## Assignment
From the records below, please repeat exactly the line that has "C5H3Cl2HgI2As (C2/c), relaxed in rVV10", the line that has "C5H3Cl2HgI2As (C2/c), relaxed in LDA", and every line between them, and nothing else.
┌─ Records to use
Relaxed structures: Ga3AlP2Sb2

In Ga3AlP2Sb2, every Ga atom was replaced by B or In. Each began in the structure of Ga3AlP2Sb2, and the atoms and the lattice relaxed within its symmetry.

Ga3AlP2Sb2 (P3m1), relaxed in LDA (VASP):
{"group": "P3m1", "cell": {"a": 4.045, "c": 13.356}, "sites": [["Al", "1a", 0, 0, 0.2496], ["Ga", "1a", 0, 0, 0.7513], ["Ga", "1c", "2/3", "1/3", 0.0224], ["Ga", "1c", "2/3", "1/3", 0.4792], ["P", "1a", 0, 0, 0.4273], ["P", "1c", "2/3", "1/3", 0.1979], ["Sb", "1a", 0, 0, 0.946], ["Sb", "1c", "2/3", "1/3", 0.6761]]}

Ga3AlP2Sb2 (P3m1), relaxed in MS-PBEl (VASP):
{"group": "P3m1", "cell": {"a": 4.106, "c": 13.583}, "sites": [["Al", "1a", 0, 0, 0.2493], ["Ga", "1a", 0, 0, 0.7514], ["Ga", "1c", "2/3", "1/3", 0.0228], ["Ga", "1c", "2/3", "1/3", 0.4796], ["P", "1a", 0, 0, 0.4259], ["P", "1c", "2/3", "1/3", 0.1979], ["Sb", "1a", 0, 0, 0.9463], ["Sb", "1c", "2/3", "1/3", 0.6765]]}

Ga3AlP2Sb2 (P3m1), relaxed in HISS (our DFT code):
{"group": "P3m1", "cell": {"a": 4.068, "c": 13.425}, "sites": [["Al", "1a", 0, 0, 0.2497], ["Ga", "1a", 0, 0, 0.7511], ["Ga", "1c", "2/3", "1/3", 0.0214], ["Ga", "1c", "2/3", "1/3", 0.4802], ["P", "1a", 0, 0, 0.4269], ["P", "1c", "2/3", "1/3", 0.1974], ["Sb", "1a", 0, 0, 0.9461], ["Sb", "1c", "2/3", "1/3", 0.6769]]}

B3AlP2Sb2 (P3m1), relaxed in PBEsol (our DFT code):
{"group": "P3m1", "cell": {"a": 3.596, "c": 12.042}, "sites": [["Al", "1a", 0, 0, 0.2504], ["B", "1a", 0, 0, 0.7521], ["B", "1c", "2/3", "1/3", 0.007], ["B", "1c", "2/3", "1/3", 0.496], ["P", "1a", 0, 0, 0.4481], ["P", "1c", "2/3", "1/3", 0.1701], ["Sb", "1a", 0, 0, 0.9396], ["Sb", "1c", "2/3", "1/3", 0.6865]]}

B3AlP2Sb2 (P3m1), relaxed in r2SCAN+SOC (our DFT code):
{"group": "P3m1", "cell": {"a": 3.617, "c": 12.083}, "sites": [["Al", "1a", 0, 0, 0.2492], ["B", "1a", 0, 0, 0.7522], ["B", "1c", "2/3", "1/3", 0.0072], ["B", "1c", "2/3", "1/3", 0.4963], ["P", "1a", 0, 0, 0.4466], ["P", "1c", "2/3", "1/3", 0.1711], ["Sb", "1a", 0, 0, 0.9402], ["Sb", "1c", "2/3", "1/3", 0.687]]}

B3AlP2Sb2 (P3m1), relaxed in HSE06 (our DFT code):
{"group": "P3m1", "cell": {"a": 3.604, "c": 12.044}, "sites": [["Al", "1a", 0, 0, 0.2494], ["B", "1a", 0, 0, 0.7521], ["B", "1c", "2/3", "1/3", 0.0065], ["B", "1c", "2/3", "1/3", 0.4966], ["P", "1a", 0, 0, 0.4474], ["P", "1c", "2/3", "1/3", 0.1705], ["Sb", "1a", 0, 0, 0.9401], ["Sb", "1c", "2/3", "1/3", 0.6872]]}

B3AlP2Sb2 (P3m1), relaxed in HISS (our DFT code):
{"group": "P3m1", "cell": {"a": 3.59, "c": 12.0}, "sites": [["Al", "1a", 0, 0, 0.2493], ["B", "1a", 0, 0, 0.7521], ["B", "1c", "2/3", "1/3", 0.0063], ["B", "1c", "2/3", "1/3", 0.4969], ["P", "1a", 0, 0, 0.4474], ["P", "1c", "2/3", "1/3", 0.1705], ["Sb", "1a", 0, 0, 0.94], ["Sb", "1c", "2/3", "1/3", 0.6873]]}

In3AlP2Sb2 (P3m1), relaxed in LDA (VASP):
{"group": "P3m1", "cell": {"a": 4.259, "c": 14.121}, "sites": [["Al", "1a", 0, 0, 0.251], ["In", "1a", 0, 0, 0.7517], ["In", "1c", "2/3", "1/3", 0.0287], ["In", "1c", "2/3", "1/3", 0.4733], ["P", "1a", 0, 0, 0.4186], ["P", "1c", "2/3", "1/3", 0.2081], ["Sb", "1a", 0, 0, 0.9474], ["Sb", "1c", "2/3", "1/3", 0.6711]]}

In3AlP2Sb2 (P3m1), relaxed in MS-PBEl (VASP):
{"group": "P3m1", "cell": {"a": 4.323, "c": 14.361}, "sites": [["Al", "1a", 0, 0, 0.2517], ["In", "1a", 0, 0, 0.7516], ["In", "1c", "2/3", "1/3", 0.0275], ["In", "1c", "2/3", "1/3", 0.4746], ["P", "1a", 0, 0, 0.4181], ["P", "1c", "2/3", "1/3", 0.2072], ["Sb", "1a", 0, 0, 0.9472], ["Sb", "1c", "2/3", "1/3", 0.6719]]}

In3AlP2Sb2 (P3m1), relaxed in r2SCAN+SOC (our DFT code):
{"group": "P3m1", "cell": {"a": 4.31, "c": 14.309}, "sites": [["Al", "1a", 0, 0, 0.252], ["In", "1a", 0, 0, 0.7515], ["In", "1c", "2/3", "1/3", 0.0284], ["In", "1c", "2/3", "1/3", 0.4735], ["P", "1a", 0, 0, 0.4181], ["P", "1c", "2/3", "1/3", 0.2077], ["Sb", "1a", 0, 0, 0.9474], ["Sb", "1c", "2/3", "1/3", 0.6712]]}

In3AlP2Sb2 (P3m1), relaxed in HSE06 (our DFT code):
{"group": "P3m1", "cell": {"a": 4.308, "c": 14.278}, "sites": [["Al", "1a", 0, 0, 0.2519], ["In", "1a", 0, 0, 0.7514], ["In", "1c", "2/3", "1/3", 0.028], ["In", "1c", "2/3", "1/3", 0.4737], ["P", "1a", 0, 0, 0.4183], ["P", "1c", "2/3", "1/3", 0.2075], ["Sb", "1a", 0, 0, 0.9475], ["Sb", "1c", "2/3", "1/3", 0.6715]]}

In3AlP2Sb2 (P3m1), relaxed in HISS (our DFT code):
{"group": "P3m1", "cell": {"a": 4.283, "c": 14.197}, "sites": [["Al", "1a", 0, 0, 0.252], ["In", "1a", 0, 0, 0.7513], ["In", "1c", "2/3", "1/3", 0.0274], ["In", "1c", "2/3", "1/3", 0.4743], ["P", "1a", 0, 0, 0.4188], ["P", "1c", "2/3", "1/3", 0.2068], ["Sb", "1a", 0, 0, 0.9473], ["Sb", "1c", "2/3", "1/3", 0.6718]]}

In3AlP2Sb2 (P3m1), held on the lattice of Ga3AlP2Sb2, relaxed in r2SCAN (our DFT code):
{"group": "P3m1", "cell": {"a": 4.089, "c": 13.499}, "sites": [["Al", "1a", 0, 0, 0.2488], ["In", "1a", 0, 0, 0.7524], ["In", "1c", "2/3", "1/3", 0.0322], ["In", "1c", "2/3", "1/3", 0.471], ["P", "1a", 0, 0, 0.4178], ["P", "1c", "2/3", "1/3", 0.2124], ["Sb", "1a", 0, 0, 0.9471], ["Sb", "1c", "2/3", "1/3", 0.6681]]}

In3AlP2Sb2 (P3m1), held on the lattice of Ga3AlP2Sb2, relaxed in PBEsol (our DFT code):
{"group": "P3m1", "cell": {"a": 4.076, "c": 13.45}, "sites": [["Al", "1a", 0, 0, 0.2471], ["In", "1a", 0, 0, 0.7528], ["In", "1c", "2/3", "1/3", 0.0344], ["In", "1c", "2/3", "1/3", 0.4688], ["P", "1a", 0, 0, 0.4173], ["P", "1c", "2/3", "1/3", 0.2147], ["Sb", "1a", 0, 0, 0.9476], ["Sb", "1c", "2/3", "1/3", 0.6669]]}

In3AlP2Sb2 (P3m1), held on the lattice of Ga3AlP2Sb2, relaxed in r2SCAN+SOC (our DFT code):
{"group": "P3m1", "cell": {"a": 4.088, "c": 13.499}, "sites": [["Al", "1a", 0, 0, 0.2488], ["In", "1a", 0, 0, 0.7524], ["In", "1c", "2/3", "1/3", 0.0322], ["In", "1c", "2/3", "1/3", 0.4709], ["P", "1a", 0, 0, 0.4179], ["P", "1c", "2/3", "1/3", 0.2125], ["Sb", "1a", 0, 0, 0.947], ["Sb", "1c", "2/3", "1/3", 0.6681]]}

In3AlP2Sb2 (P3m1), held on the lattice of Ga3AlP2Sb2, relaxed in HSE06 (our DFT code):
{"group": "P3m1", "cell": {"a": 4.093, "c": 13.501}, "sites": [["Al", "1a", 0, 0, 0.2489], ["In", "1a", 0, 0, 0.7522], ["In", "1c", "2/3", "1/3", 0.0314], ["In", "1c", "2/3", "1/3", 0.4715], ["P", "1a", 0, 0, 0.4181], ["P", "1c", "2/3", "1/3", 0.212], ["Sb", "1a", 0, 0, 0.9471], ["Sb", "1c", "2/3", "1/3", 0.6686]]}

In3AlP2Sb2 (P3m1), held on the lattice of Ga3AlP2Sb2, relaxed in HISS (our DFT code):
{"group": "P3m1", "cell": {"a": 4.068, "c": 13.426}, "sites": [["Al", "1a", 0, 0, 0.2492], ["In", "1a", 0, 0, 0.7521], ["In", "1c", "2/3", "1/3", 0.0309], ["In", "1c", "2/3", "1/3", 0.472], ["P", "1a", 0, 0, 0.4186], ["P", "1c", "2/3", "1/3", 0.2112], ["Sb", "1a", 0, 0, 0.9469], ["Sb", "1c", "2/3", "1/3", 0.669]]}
└─
┌─ Records to use
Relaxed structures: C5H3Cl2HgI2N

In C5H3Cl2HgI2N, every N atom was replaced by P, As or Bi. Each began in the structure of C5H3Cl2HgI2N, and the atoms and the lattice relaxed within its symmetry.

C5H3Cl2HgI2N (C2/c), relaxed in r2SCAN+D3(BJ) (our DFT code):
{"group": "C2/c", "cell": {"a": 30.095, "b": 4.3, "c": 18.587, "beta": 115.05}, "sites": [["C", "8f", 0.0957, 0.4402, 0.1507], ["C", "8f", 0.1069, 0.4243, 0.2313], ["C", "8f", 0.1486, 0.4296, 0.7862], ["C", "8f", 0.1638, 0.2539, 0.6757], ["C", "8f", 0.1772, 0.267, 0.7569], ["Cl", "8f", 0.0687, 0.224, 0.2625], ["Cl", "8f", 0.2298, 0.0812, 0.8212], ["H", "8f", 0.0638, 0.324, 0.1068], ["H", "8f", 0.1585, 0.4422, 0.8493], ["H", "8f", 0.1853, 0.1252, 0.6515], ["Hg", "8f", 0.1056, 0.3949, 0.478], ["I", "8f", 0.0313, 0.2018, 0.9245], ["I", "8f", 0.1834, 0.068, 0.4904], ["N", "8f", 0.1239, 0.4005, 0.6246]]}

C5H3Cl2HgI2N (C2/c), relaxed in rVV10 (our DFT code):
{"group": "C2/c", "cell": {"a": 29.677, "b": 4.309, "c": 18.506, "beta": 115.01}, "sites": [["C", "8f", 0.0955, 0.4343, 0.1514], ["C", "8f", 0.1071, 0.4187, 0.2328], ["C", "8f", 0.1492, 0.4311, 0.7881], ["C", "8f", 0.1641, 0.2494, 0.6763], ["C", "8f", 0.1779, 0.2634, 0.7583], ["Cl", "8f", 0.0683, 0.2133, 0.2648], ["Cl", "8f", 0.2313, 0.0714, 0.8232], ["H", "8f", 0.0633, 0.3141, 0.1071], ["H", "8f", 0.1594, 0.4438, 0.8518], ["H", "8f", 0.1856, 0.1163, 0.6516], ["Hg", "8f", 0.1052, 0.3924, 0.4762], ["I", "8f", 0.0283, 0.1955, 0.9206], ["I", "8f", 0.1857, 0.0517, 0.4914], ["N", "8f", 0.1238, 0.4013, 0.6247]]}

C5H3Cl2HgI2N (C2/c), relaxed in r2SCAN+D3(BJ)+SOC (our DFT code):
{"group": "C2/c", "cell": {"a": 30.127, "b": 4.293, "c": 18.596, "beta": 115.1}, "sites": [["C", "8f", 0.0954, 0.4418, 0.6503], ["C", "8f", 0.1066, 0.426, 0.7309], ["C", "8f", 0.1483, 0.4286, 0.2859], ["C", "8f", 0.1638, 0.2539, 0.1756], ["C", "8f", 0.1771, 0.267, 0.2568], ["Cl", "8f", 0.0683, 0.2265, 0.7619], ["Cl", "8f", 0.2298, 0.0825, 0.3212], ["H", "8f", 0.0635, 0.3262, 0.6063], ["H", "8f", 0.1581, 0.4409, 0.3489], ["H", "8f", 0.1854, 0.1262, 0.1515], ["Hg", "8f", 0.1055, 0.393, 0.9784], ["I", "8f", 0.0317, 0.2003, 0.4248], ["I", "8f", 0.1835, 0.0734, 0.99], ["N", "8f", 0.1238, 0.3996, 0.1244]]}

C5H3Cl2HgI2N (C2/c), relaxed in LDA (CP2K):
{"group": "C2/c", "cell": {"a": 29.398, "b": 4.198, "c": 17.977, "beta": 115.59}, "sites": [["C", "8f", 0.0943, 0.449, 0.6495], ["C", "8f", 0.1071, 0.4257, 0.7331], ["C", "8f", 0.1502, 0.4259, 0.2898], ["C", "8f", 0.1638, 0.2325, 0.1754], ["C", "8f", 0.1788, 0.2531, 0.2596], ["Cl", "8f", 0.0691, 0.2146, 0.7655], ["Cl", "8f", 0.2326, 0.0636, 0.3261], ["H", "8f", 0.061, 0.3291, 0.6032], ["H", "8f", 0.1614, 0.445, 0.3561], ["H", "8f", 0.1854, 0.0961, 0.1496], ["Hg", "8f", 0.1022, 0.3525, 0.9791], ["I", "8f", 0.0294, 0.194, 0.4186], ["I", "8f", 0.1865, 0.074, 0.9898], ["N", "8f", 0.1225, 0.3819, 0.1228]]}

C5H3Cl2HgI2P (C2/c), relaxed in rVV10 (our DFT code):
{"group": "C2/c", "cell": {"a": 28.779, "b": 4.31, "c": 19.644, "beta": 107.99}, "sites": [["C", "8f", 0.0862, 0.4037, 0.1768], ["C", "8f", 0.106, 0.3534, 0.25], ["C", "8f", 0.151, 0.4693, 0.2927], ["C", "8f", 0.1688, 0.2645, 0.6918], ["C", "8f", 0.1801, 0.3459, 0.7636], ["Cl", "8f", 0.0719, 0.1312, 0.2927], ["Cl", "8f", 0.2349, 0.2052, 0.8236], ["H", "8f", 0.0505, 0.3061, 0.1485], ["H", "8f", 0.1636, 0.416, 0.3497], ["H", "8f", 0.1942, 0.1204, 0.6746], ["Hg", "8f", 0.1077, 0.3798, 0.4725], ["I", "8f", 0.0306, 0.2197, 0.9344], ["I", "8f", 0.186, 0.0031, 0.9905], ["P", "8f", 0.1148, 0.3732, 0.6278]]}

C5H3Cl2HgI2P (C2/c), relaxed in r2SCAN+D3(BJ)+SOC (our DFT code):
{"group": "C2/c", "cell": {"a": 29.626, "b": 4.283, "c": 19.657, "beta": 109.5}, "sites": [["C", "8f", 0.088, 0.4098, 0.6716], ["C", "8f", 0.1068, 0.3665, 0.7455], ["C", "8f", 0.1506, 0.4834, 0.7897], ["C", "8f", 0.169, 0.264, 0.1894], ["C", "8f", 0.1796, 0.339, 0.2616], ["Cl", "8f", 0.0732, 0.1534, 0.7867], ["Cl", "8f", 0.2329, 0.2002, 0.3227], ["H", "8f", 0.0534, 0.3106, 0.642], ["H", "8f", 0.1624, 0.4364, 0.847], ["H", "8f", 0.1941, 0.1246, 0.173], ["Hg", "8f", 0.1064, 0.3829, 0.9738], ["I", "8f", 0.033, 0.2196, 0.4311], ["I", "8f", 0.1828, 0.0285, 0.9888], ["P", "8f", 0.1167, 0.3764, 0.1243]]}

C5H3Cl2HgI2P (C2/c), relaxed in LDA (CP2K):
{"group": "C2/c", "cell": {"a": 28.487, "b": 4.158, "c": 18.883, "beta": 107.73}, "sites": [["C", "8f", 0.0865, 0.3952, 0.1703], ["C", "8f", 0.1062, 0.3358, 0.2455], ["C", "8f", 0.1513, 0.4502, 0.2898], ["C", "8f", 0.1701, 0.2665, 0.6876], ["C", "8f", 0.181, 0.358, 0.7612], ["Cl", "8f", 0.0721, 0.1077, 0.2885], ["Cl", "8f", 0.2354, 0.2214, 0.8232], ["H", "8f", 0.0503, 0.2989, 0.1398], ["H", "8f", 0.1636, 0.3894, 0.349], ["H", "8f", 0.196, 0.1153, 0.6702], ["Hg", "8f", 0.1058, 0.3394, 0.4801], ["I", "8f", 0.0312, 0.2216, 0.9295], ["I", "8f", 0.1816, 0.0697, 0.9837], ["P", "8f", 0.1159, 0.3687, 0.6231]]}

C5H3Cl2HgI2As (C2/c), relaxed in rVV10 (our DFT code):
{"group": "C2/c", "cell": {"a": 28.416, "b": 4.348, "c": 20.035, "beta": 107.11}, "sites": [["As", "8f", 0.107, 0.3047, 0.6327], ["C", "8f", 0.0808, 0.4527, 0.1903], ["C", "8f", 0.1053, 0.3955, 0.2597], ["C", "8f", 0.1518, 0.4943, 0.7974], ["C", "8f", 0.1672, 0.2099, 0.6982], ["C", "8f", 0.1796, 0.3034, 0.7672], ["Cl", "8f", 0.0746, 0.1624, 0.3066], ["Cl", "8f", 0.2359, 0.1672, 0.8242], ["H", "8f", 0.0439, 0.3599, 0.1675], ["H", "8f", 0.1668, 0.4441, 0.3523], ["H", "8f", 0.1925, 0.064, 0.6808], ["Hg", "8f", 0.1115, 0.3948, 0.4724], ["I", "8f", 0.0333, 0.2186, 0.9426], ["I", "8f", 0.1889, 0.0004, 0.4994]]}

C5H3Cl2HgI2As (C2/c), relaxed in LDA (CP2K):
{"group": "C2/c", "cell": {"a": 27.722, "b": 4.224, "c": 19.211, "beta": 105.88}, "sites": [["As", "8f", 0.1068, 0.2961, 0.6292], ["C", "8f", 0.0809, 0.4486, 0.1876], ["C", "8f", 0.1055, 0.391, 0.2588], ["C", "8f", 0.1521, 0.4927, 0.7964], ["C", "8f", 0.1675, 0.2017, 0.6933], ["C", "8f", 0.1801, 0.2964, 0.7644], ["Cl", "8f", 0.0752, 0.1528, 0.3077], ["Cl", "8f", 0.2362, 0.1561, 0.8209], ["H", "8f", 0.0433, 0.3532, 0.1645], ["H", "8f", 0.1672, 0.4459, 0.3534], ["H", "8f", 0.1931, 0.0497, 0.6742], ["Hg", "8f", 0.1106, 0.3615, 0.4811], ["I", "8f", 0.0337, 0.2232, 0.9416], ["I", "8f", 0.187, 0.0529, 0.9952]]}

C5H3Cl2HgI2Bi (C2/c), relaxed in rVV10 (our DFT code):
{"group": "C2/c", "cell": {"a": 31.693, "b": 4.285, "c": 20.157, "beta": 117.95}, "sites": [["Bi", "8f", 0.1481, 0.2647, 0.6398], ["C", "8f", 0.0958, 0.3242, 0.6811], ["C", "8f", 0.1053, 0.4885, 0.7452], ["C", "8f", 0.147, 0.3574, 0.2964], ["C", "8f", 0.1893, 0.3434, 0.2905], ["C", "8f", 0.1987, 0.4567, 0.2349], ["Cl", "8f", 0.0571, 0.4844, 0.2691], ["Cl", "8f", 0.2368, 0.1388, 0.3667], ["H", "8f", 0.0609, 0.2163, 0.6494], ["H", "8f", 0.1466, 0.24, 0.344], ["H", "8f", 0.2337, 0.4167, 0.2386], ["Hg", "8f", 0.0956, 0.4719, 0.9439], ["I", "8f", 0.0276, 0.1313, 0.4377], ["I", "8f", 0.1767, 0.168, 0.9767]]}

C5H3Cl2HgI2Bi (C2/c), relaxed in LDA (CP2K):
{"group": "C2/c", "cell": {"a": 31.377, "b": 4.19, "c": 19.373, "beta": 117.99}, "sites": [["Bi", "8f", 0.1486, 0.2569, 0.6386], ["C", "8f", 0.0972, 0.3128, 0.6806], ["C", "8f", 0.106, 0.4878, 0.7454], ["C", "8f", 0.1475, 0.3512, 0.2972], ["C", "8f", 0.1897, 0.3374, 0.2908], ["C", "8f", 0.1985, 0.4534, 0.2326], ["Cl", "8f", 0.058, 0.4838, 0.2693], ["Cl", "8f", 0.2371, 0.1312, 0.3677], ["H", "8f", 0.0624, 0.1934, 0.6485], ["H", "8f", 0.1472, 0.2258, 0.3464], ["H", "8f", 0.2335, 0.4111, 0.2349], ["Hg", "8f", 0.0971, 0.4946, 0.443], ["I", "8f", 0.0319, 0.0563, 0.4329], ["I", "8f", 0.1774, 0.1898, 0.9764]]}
└─
## Exercise response
C5H3Cl2HgI2As (C2/c), relaxed in rVV10 (our DFT code):
{"group": "C2/c", "cell": {"a": 28.416, "b": 4.348, "c": 20.035, "beta": 107.11}, "sites": [["As", "8f", 0.107, 0.3047, 0.6327], ["C", "8f", 0.0808, 0.4527, 0.1903], ["C", "8f", 0.1053, 0.3955, 0.2597], ["C", "8f", 0.1518, 0.4943, 0.7974], ["C", "8f", 0.1672, 0.2099, 0.6982], ["C", "8f", 0.1796, 0.3034, 0.7672], ["Cl", "8f", 0.0746, 0.1624, 0.3066], ["Cl", "8f", 0.2359, 0.1672, 0.8242], ["H", "8f", 0.0439, 0.3599, 0.1675], ["H", "8f", 0.1668, 0.4441, 0.3523], ["H", "8f", 0.1925, 0.064, 0.6808], ["Hg", "8f", 0.1115, 0.3948, 0.4724], ["I", "8f", 0.0333, 0.2186, 0.9426], ["I", "8f", 0.1889, 0.0004, 0.4994]]}

C5H3Cl2HgI2As (C2/c), relaxed in LDA (CP2K):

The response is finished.